Cheil Worldwide launched a new app called “Univoca: South Korean-North Korean Translator” to help North Korean defectors easily communicate in South Korea. The app automatically translates North and South Korean languages.
After more than 60 years of separation, different forms of the Korean language have evolved in the two Koreas, and the South incorporates a large number of words from English due to the American influence. For example, South Koreans simply use the English term “penalty kick” when playing football, while their counterparts in the North say a word meaning “11-meter punishment” in translation.
According to language experts, the two Koreas’ vocabulary are 30 – 40% different in daily life, while more than 60% different in business or professional settings, presenting North Korean defectors a big challenge when they try to adjust to their new life in the South. According to a 2012 study by the National Institute of the Korean Language, North Korean defectors understand only half of the Korean language used in the South. In particular for the North Korean teen defectors, who are more sensitive to cultural differences, the language issue is considered a first priority to solve when settling down in South Korea.
In order to tackle such communication issues, Cheil Worldwide partnered with DreamTouchForAll, a non-profit education organization, and Community Chest of Korea, a charitable organization, to develop the app “Univoca: South Korean-North Korean Translator”. Working like a digital dictionary, the app includes 3,600 words used in Korean language textbooks for high school students. In addition to meanings of South and North Korean words, example sentences are also shown. When user scans an unfamiliar word with smart phone camera, the translated text appears. Users can also manually input text for translation. They can even request what words should be added in the app for future update.
What makes the app even more meaningful is that North Korean defectors themselves participated in the development process. University students, originally from North Korea, chose difficult-for-North-Koreans vocabulary from high school textbooks and did basic translation, based on their own experience. Then an advisory committee composed of teachers and doctors from North Korea worked on professional level proof reading. Cheil’s art directors created images for words which are not easy to verbally explain.
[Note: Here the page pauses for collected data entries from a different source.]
When the 119Sn Mössbauer spectrum of Ba2SnGeTe5 (Cmc21) is calculated with r²SCAN+rVV10, the isomer shift at Sn nuclei (CaSnO3 or SnO2 standard) is 3.22 mm/s, the quadrupolar splitting for Sn is 0.51 mm/s, the Sn-site V_zz is -6.17 ×10²¹ V/m² and the asymmetry parameter η of the Sn EFG tensor is 0.17.
When the 119Sn Mössbauer resonance in Ca5Sn (Cmmm) is calculated with r2SCAN, the isomer shift at Sn nuclei (CaSnO3 or SnO2 standard) is 1.82 mm/s, the quadrupolar splitting for Sn is 0.45 mm/s, the Sn-site V_zz is -5.45 ×10²¹ V/m² and the asymmetry parameter η of the Sn EFG tensor is 0.08.
When the 119Sn Mössbauer resonance in InSnTe2 (R-3m) is calculated with r²SCAN+rVV10, the isomer shift at Sn nuclei (CaSnO3 or SnO2 standard) is 3.36 mm/s, the quadrupolar splitting for Sn is 0.05 mm/s, the Sn-site V_zz is -0.62 ×10²¹ V/m² and the asymmetry parameter η of the Sn EFG tensor is 0.00.
When the 119Sn Mössbauer resonance in Ti6Sn2As (P-62m) is calculated with r2SCAN, the isomer shift at Sn nuclei (CaSnO3 or SnO2 standard) is 1.72 mm/s, the quadrupolar splitting for Sn is -1.10 mm/s, the Sn-site V_zz is 13.2 ×10²¹ V/m² and the asymmetry parameter η of the Sn EFG tensor is 0.00.
We ran r2SCAN on the 119Sn Mössbauer spectrum of half-Heusler ScAuSn (F-43m) and found that its isomer shift at Sn nuclei (CaSnO3 or SnO2 standard) is 1.64 mm/s and its quadrupolar splitting for Sn is 0.00 mm/s.
When the 119Sn Mössbauer resonance in MgSnTe2 (P3m1) is calculated with r²SCAN+rVV10, the isomer shift at Sn nuclei (CaSnO3 or SnO2 standard) is 3.64 mm/s, the quadrupolar splitting for Sn is 0.21 mm/s, the Sn-site V_zz is -2.59 ×10²¹ V/m² and the asymmetry parameter η of the Sn EFG tensor is 0.00.
When the 119Sn Mössbauer resonance in NaCeSn (P63/mmc) is calculated with r2SCAN, the isomer shift at Sn nuclei (CaSnO3 or SnO2 standard) is 1.93 mm/s, the quadrupolar splitting for Sn is 0.30 mm/s, the Sn-site V_zz is -3.65 ×10²¹ V/m² and the asymmetry parameter η of the Sn EFG tensor is 0.03.
We ran r2SCAN on the 119Sn Mössbauer resonance in Rh4SnAs3 (Imm2) and found that its isomer shift at Sn nuclei (CaSnO3 or SnO2 standard) is 1.82 mm/s, its quadrupolar splitting for Sn is 0.57 mm/s, its Sn-site V_zz is -6.75 ×10²¹ V/m² and its asymmetry parameter η of the Sn EFG tensor is 0.32.
When the 119Sn Mössbauer spectrum of CsCeSnSe4 (P21/m) is calculated with r²SCAN+rVV10, the isomer shift at Sn nuclei (CaSnO3 or SnO2 standard) is 1.46 mm/s, the quadrupolar splitting for Sn is 0.39 mm/s, the Sn-site V_zz is -4.16 ×10²¹ V/m² and the asymmetry parameter η of the Sn EFG tensor is 0.88.
When the 119Sn Mössbauer resonance in Ti9SnO20 (C2/m) is calculated with r2SCAN, the isomer shift at Sn nuclei (CaSnO3 or SnO2 standard) is 0.04 mm/s, the quadrupolar splitting for Sn is 0.35 mm/s, the Sn-site V_zz is -3.99 ×10²¹ V/m² and the asymmetry parameter η of the Sn EFG tensor is 0.53.
When the 119Sn Mössbauer resonance in Cs2HgSnI4 (C2/m) is calculated with r²SCAN+rVV10, the isomer shift at Sn nuclei (CaSnO3 or SnO2 standard) is 4.05 mm/s, the quadrupolar splitting for Sn is 0.39 mm/s, the Sn-site V_zz is -4.43 ×10²¹ V/m² and the asymmetry parameter η of the Sn EFG tensor is 0.58.
When the 119Sn Mössbauer resonance in Hf10VSnSb4 (I422) is calculated with r2SCAN, the isomer shift at Sn nuclei (CaSnO3 or SnO2 standard) is 1.50 mm/s, the quadrupolar splitting for Sn is 0.45 mm/s, the Sn-site V_zz is -5.38 ×10²¹ V/m² and the asymmetry parameter η of the Sn EFG tensor is 0.01.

Simulation summary

| compound | symmetry | functional | remark | formation enthalpy [eV/atom] |
|---|---|---|---|---|
| GaAlB2P4 | Pmm2 | PBE | doubtful: it includes the strain energy of another functional's geometry | 0.30 |
| GaSTeTl | Fmmm | optB88-vdW | - | -0.17 |
| Hf2AgCd | P4mm | SCAN | - | -0.14 |
| Be<sub>2</sub>Mn | P6<sub>3</sub>/mmc | PBEsol | - | -0.26 |
| BInN<sub>2</sub> | P3m1 | r²SCAN+rVV10 | doubtful: it includes the strain energy of another functional's geometry | 0.39 |
| TiW | Pmmn | PBEsol | - | 0.21 |
| HgMgS<sub>3</sub>Zn | P3m1 | SevenNet-l3i5 (machine-learned potential) | - | -0.59 |
| MgZnO2 | I-42d | LDA | - | -2.33 |
| FPPbSn | Amm2 | SCAN | doubtful: it includes the strain energy of another functional's geometry | -0.63 |
| Ba7CaHf8O24 | Pm-3m | PBEsol | doubtful: it includes the strain energy of another functional's geometry | -3.46 |
| Zr6C5N | P-3m1 | PBEsol | - | -1.13 |
| CaF2-type In<sub>2</sub>Pt | - | PBE | - | -0.47 |
| ordered Ba<sub>0.25</sub>Ca<sub>1.75</sub>ZnS<sub>3</sub> | Pm | PBEsol | - | -1.68 |
| NbTiO4 | P4/mmm | LDA | doubtful: it includes the strain energy of another functional's geometry | -3.07 |
| YNbO<sub>4</sub> (yttrium orthoniobate) | P-4m2 | PBEsol | - | -3.03 |
| CuOSSr | Pm | RPBE | doubtful: it includes the strain energy of another functional's geometry | -1.20 |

{"compound": "Sc4Al3N7", "space_group": "Cm", "method": "HSE06", "calculated largest spacing between adjacent energy levels near the Fermi level [eV]": 1.652, "calculated HOMO-LUMO gap [eV]": 1.652}
{"compound": "Ba2PtAs2", "space_group": "C2/m", "system": "Te substituting for As (3-fold site), 1 in 12", "method": "HSE06", "DOS within ~0.4 eV of EF [states/eV per atom]": 0.253}
{"compound": "Mg2NaKP2", "space_group": "P4mm, No. 99", "system": "neutral Mg-site vacancy (V(Mg)), 24-atom cell", "method": "r2SCAN", "remark": "doubtful: the moment doesn't fit the electron count, so bands are partly filled on this k-mesh", "calculated largest spacing between adjacent energy levels near the Fermi level [eV]": 1.534, "calculated HOMO-LUMO gap [eV]": 0.000}
{"compound": "Zn5La4Ca", "space_group": "P4/mmm, No. 123", "method": "MACE-MPA-0 (machine-learned potential)", "cell volume per atom [Å³ per atom]": 26}
{"compound": "Bi2VZr3Hf3", "space_group": "P31m, No. 157", "system": "Ta-on-Zr substitution (Ta(Zr)), 1 in 9", "method": "PBEsol", "remark": "doubtful: the cells may differ in a second way, such as a distortion that only some of them made, so their differences needn't come from the stated change", "DOS within ~0.4 eV of EF [states/eV per atom]": 0.792}
{"compound": "NbTa3N4O4", "space_group": "Cm, No. 8", "method": "PBEsol", "ΔE_mix vs. C2/m TaNO and C2/m NbNO [meV per atom]": 3.791}
{"compound": "TiAlSiN(10-10) slab", "space_group": "P63mc, No. 186", "system": "9.8 Å film", "method": "r2SCAN", "remark": "doubtful: a label or description may not fit the structure that was computed", "electron work function [eV]": 3.8}
{"compound": "UPO4Cl", "space_group": "Cmcm, No. 63", "method": "r2SCAN", "cell volume per atom [Å³ per atom]": 16}
{"compound": "Mo2Ta5", "space_group": "I4/mmm, No. 139", "method": "EAM (force field)", "elastic stiffness c44 [GPa]": 92.15, "Poisson's ratio (Voigt–Reuss–Hill average)": 0.334, "polycrystalline longitudinal sound velocity [km s⁻¹]": 4.513, "speed of sound (shear waves, polycrystal) [km s⁻¹]": 2.251, "Debye temperature derived from elastic moduli [K]": 291.0}
{"compound": "HgAg2GeSe2Te2", "space_group": "C2, No. 5", "system": "Ni-on-Ag substitution (Ni(Ag)), 1 in 8", "method": "HSE06", "remark": "doubtful: the cell isn't fully relaxed", "calculated HOMO-LUMO gap [eV]": 0.000, "cell spin magnetic moment [μ_B]": 1.5, "maximum site-projected spin moment [μ_B]": 1.189}
{"compound": "CoRuMoTi3", "space_group": "P4mm, No. 99", "system": "neutral Ru-site vacancy (V(Ru)), 24-atom cell", "method": "HSE06", "DOS within ~0.4 eV of EF [states/eV per atom]": 0.608, "spin polarization around the Fermi energy [%]": 5.35, "cell spin magnetic moment [μ_B]": 2.944, "maximum site-projected spin moment [μ_B]": 1.661}
{"compound": "WNb3Si2C6", "space_group": "P3m1, No. 156", "system": "Ta-on-Nb substitution (Ta(Nb)) (site 1 of 3), 1 in 9", "method": "PBEsol", "DOS within ~0.4 eV of EF [states/eV per atom]": 0.443}
{"compound": "AlRe8TiZr2", "space_group": "P3m1, No. 156", "method": "MACE-MPA-0 (machine-learned potential)", "cell volume per atom [Å³ per atom]": 17}
{"compound": "GaFeRuMn", "space_group": "R3m, No. 160", "system": "neutral Ga-site vacancy (V(Ga)), 32-atom cell", "method": "PBEsol+DMFT", "max. long-lived d moment (PM state) [μ_B]": 2.822, "largest instantaneous d-shell magnetic moment [μ_B]": 3.158}
{"compound": "Ir2Ba2BGe2", "space_group": "C2/m, No. 12", "system": "neutral B antisite on the Ir site (B(Ir)), 28-atom cell", "method": "r2SCAN", "DOS within ~0.4 eV of EF [states/eV per atom]": 0.304}
{"compound": "Bi3Zr4", "space_group": "I-43d, No. 220", "system": "neutral Bi-site vacancy (V(Bi)), 28-atom cell", "method": "HSE12s", "DOS within ~0.4 eV of EF [states/eV per atom]": 0.625}
{"compound": "In3GaAl4N8", "space_group": "P3m1", "system": "neutral Al vacancy (site 2 of 4), 48-atom cell", "method": "r2SCAN", "remark": "doubtful: the moment doesn't fit the electron count, so bands are partly filled on this k-mesh", "cell spin magnetic moment [μ_B]": 2.87, "maximum site-projected spin moment [μ_B]": 0.611}
{"compound": "ScHf2Zn9", "space_group": "C2/m", "system": "Ga substituting for Zn (site 2 of 3), 1 in 27", "method": "r2SCAN", "substitution energy [eV]": -0.1}
{"compound": "ordered HgSe0.125Te0.875", "space_group": "P-42m, No. 111", "system": "Ga-on-Hg substitution (Ga(Hg)) (next to 1 Se and 3 Te), 12.5% Ga", "method": "HSE06", "calculated HOMO-LUMO gap [eV]": 0.000}
{"compound": "Sb6S2Te7", "space_group": "P-1, No. 2", "system": "neutral interstitial S (S(i)), 30-atom cell, from the pure elements", "method": "PET-OMAD-S+D3(BJ) (machine-learned potential)", "ΔEf [eV]": 0.9}
{"compound": "AuRa2O3", "space_group": "Immm, No. 71", "method": "PBEsol", "cell volume per atom [Å³ per atom]": 19}
{"compound": "PtCoIr", "space_group": "I4mm, No. 107", "system": "Au-on-Ir substitution (Au(Ir)), 1 in 18", "method": "SOGGA", "remark": "doubtful", "cell spin magnetic moment [μ_B]": 0.118}
{"compound": "FePO4", "space_group": "C2221, No. 20", "system": "Al-on-Fe substitution (Al(Fe)), 1 in 4", "method": "r2SCAN", "remark": "not the ground state", "cell spin magnetic moment [μ_B]": 15, "maximum site-projected spin moment [μ_B]": 3.930}
{"compound": "α-UNa2O4", "method": "LDA+SOC", "cell volume per atom [Å³ per atom]": 13, "lab value": "UNa2O4 (Pccn): volume 14.49 Å³/atom (diffraction)"}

Commenting on the app, one North Korean teen defector who wanted to stay anonymous said, “there are so many words difficult to understand – not just text books but news articles, street signs, etc. I cannot ask for others’ help every time I run into unfamiliar terms. The app provides easy and fast translation so is very useful”
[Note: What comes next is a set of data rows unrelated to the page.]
Formula; Space group; System; Theory; Remark; Result
germanium (Ge); P6_3/mmc; slip by 1/3[-1-123] on the (11-22) plane, interplanar spacing 1.28 Å at the slip plane; HSE06 on r²SCAN geometries; "not checked against measurements; the cell has little or no gap"; γ_us (normal relaxation only) 2029 mJ/m²
cyclo[SiSiSi]* on Ru(0001); -; -; r²SCAN+rVV10//rev-vdW-DF2; "the same calculation in rev-vdW-DF2 missed its lab check; an adsorbate's atoms are at most weakly bonded to each other"; E_f (vs. SiH4(g), H2(g)) -3.84 eV
interstitial O at the asymmetric 61.9° grain boundary (1 -5 5)/(-7 -1 1) (Σ17) in bcc Mo; -; site ranked 51 of 60 from the most stable by a learned potential, 0.71 solute atoms per nm²; DFT (r2SCAN); -; "nearest-neighbour O–Mo spacing (minimum) 2.00 Å; net Bader charge of the O solute atom -1.25 e; Voronoi atomic volume at the oxygen solute 12.0 Å^3"
magnesium-doped ZnO, rocksalt phase, doping level 8.33% of cation sites; -; stress-free, Zn44Mg4O48 SQS supercell, one configuration; DFT-LDA; not checked against measurements; a-axis length 4.208 Å
substitutional Co on Cu sites at the (112)[1-10] symmetric tilt grain boundary of θ-phase CuAl2; -; areal solute density 1/0.83 nm⁻²; DFT (PBEsol); not checked against measurements; min E_seg vs. substitutional solute in bulk CuAl2 (E_seg < 0: segregation favored) -0.52 eV
the gas-phase abstraction Ru(EtCp)2 + OH → Ru(cyclo[C(CHCH3)CHCHCHCH])(EtCp) + H2O; -; -; ωB97M-V//ωB97X-D3(BJ); this method missed its lab check on transition metals' reaction enthalpies; "enthalpy of reaction at 298 K -110.8 kJ/mol; free enthalpy of reaction Δ_rG at 100 °C and 1 bar -119.6 kJ/mol; free enthalpy of reaction Δ_rG at 200 °C and 1 bar -121.9 kJ/mol; free enthalpy of reaction Δ_rG at 300 °C and 1 bar -124.3 kJ/mol; free enthalpy of reaction Δ_rG at 400 °C and 1 bar -126.7 kJ/mol"
zinc-blende gallium monoarsenide; F-43m; beryllium at the gallium position, charge state -1, free-carrier scattering neglected, defect concentration 1 × 10²⁰ cm⁻³, T = 300 K, RTA; HSE06 (partly with r²SCAN force constants) + T-matrix and Boltzmann transport; "the same calculation in r2SCAN missed its lab check on dopants that give free carriers; the defect's scattering is probably a little low"; "frequency below which phonons contribute 50% of κ_L 1.6 THz; phonon mean free path at 50% cumulative thermal conductivity 290 nm"
rutile tin(IV) oxide; -; tungsten interstitial defect, atoms exchanged with reservoirs of the pure elements; r²SCAN with HSE06 band edges; "a lower state may be missing; an unsure finite-size correction; not checked against measurements"; "formation energy with the Fermi level at midgap -0.15 eV; stable charge state q at midgap E_F 4 e"
gas-phase dissociative ionization e⁻ + Ti(OMe)2 → Ti(OMe)⁺ + OCH3 + 2 e⁻; -; -; ωB97M-V//ωB97X-D3(BJ); "not checked against measurements; unsure, as CCSD(T) disagrees"; minimum energy thermochemically required for the reaction at 0 K 10.92 eV
amorphous SiO2 with 4.1 OH per nm²; -; reaction O-H* + Al(iBu)3 → O-Al(iBu)2* + isobutane (Al(iBu)3 = triisobutylaluminium), 1.45 nm² cell, gas at 10 Pa; transition-state theory on ωB97M-V//r²SCAN+rVV10; "r2SCAN+rVV10 missed its lab check on sticking probabilities; one patch of a glass that a learned potential made; the adsorbed and transition states count from slightly different forms of the surface; the reference surface relaxed to a lower form; the slab has a lower form"; "log10 of the net rate per site in s⁻¹ at 150 °C, ignoring competing reactions 4.3; log10 of the net rate per site in s⁻¹ at 250 °C, ignoring competing reactions 4.2; log10 of the net rate per site in s⁻¹ at 350 °C, ignoring competing reactions 3.9; log10 of the net rate per site in s⁻¹ at 450 °C, ignoring competing reactions 3.1"
gas-phase reaction Co(CO)2(NO)(CNMe) → Co(CO)(NO)(CNMe) + CO; -; CNMe: methyl isocyanide; a collision-limit estimate on ωB97M-V//PBE0-D3(BJ); "not checked against measurements; the functionals disagree widely; spin-contaminated"; "log10 of the upper limit to the high-pressure-limit rate constant (s⁻¹) at 200 °C 6.2; log10 of the upper limit to the high-pressure-limit rate constant (s⁻¹) at 300 °C 8.3; log10 of the upper limit to the high-pressure-limit rate constant (s⁻¹) at 400 °C 9.8"
CH2CC* → CHCC* + H* on Al/Ni-terminated NiAl(110); -; -; RPBE//rev-vdW-DF2; not checked against measurements; ΔE_r (each adsorbed species calculated separately) 0.54 eV
tantalum(III) nitride (TaN); P-6m2; WC-type phase, hydrostatically compressed to 8 GPa, then stretched along [0001], other stresses kept at their preload values, stress and strain measured from the preloaded state; DFT (r2SCAN); -; "separation of the tantalum–nitrogen neighbours most extended by the load at 0% applied tensile strain 2.210 Å; separation of the tantalum–nitrogen neighbours most extended by the load at 1% applied tensile strain 2.217 Å; separation of the tantalum–nitrogen neighbours most extended by the load at 2.5% applied tensile strain 2.228 Å; separation of the tantalum–nitrogen neighbours most extended by the load at 5% applied tensile strain 2.247 Å; separation of the tantalum–nitrogen neighbours most extended by the load at 7.5% applied tensile strain 2.267 Å; separation of the tantalum–nitrogen neighbours most extended by the load at 10% applied tensile strain 2.288 Å"
amorphous Al2O3 with 7.2 OH per 100 Å² of surface; -; full inhibitor layer of tris(dimethylamino)(methyl)silane (bound by SiMe(NMe2)3 + H* → SiC5H15N2* + C2H7N), A = 1.11 nm², θ = 1.8 molecules nm⁻²; ωB97M-V//r²SCAN+rVV10; "r2SCAN+rVV10 missed its lab check on layers' densities and losses; one patch of a glass that a learned potential made; the full layer is bonded otherwise than a lone molecule; the slab has a lower form"; "mean reaction energy per molecule -1.48 eV; reaction energy of putting back the most weakly held molecule -1.46 eV"
Sc3RuC4; C2/m; r2SCAN structure, axes b < c < a; r²SCAN+SOC + Boltzmann transport with a constant mean free path; not checked against measurements; "orbital contribution to the transverse MR ratio (3-axis avg., B·λ = 100 T·nm) 1.6 %; orbital contribution to the transverse MR ratio (3-axis avg., B·λ = 1000 T·nm) 52 %; three-axis-averaged longitudinal orbital magnetoresistance at Bλ = 100 T·nm 0.67 %; three-axis-averaged longitudinal orbital magnetoresistance at Bλ = 1000 T·nm 14 %"
H2O2-mediated cleavage of the Ta–N bond in aqueous solution (O–O bond preserved, oxidised tantalum nitride surface modelled as a TaO(OH)2-NHTaO(OH)2 cluster); -; with 3 extra explicit water molecules and 1 M etchant, route where the new group first attaches to the metal; PBE0-D3(BJ)/SMD//B3LYP-D4; "this method missed its lab check; includes the metal's uptake of water; the metal may hold too few waters; forms with a further bridge, which can be much lower, were left out"; "Gibbs energy change ΔG for forming the prereaction complex from the separated reactants at 25 °C -67.1 kJ/mol; Gibbs energy of activation Δ‡G for TS1 measured from the isolated reactants (formation of the Ta-O bond, 25 °C) -63.0 kJ/mol; Gibbs energy change at 25 °C from the separated reactants to the first intermediate (bond uncleaved, metal bearing a new group other than water) -70.1 kJ/mol; ΔG(TS2, 2 H transfers) vs. separated reactants at 25 °C -69.5 kJ/mol; second-intermediate free energy referenced to the free reactants (bond not yet broken, entering group other than water bonded to the metal, 25 °C) -77.4 kJ/mol; product-complex free energy at 25 °C, referenced to the free reactants -117.5 kJ/mol"
m-Hf0.5Zr0.5O2 (011) slab in vacuum (P21/c, 12 cation layers); -; alternating Hf and Zr planes, bare surfaces; r²SCAN+rVV10; "the same calculation in HSE06 missed its lab check; the k-mesh can miss a band edge"; depth of the bulk valence band maximum below the average of the two surface vacuum levels 6.31 eV
a 5-atom Fe cluster on bare monoclinic HfO2(-111); -; unreacted with the surface; r²SCAN+rVV10; "this method missed its lab check; the flat form isn't level"; energy of the heaped or upright form less the flat-lying form -0.28 eV
a-InZnO (In:Zn = 1:1); -; "O atom (bonded to 1 In and 2 Zn; 3.94 Å from the defect) at interstitial H (charge -1; as H on metal; nearest metals Zn at 1.7 Å, In at 1.9 Å, Zn at 2.5 Å, Zn at 3.2 Å and In at 3.3 Å)"; DFT (r2SCAN); "such values missed their lab check; a learned potential made the glass; usually not the lowest form at this charge"; "¹⁷O QCC (C_Q) 3.55 MHz; electric field gradient asymmetry parameter 0.76"
the reaction C2H5* → CH3CH* + H* on Al/Ir-terminated IrAl(110); -; -; optB88-vdW//rev-vdW-DF2; not checked against measurements; ΔE_r (each adsorbed species calculated separately) 0.00 eV
reaction Ir(acac)(CO)2(g) + 5/2 H2(g) → Ir(s) + 4 CO(g) + 3 CH4(g); -; acac: acetylacetonate; ωB97M-V with measured sublimation enthalpies; this method missed its lab check; ΔH_298K for the reaction -0.17 eV
Bi3Se4; R-3m; r2SCAN-relaxed structure; HSE06 + Boltzmann transport with a constant mean free path; "not checked against measurements; without dispersion, so weakly bound layers or chains may lie too far apart"; "orbital contribution to the transverse MR ratio (3-axis avg., B·λ = 100 T·nm) 2.1 %; orbital contribution to the transverse MR ratio (3-axis avg., B·λ = 1000 T·nm) 51 %; three-axis-averaged longitudinal orbital magnetoresistance at Bλ = 100 T·nm 1.5 %; three-axis-averaged longitudinal orbital magnetoresistance at Bλ = 1000 T·nm 31 %"
molecular O2 at an interstitial site in a-In2O3; -; at the edge of a void, where it stays an S = 1 O2 molecule at net charge 0, one O with no metal neighbor and the other attached to In at 2.54 Å; HISS; "a learned potential made the glass; not checked against measurements, and a related check on crystals missed; one site in one model"; "E_c − ε(0/2-) 0.64 eV; E_c − ε(0/1-) 0.94 eV; E_c − ε(1-/2-) 0.33 eV"
reduced-density amorphous InGaZnO4 (ρ = 4.75 g cm⁻³); -; "Zn atom (bonded to 5 O; 2.75 Å from the defect) at interstitial H (charge +1; as a hydroxyl; nearest metals In at 2.6 Å, In at 2.6 Å, Zn at 2.8 Å, In at 2.8 Å and Zn at 3.0 Å)"; HSE06 on r²SCAN geometries; "such values missed their lab check; a learned potential made the glass"; ⁶⁷Zn NQCC (C_Q) -15.3 MHz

The app currently features vocabulary from Korean language text books, and will continue to expand its database to include vocabulary from science and social studies text books, as well as news articles and everyday lives. It also encourages users to submit vocabulary that they want to include in the app.
The primary purpose of the app is to help North Korean student defectors communicate and study easily in the South. According to the Ministry of Education, the number of North Korean student defectors is on a continuous rise. In 2008, there were 966; the number jumped to 2,183 in 2014 (when combined elementary school, junior high school and high school students altogether). And in the longer term, the app aims to support all the North Korean defectors in general.
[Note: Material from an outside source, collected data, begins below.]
BEEF-vdW gives 3R-tantalum(IV) sulfide a calculated bandgap energy of 0.00 eV.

Computed values

Compound, Space group, Functional, Result
AgNiF₂, #166, r2SCAN+U+rVV10, average Bader charge of Ag 0.04 e; average Bader charge of Ni 1.45 e; average Bader charge of F -0.75 e
Ca₃Mg₇Ir₄, #12, r2SCAN meta-GGA, average Bader charge of Ca 1.35 e; average Bader charge of Mg 1.39 e; average Bader charge of Ir -3.45 e
TiP₂S₆, #43, r2SCAN+rVV10, average Bader charge of Ti 1.88 e; average Bader charge of P 1.36 e; average Bader charge of S -0.77 e
CsAgBi₂O₄, #12, r2SCAN+rVV10, average Bader charge of Cs 0.83 e; average Bader charge of Ag 0.43 e; average Bader charge of Bi 1.80 e; average Bader charge of O -1.22 e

{"formula": "hcp Co", "sg": "P63/mmc", "case": "Pt substituting for Co, 1 in 36", "xc": "MACE-MPA-0 (machine-learned potential)", "substitutional energy [eV]": -0.12}
{"formula": "B2NP", "sg": "P3m1", "case": "V(B)⁰ (4-fold site), 36-atom cell, from the pure elements", "xc": "MACE-MPA-0 (machine-learned potential)", "defect formation energy [eV]": 0.75}
{"formula": "Ba2TiNbO6", "sg": "P4/mmm", "xc": "revPBE", "mean density of states in a window of roughly ±0.4 eV centred on E_F [states/eV per atom]": 0.201}
{"formula": "SbBr3", "sg": "C2/m", "case": "ultrathin sheet, 1 layer", "xc": "vdW-DF", "electron affinity [eV]": 4.65}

A doctor from North Korea (who also wants anonymity) currently teaches at the Institute for Unification Education at the Ministry of Unification and has participated in the app development process. He said, “the language gap between the two Koreans is as deep as the history of separation, challenging young students from the North to fit into the South Korean society. This smartphone app is going to help those in education as students will be able to understand the language by themselves.”
Jae-young Choi, the head of Good Company Solution Center (Cheil’s do-good division), added “The app introduces a concept of ‘invisible text book’, helping North Korean and South Korean students to understand each other’s language. We will continue to update the vocabulary, while providing career mentoring and other forms of volunteering for North Korean defectors.”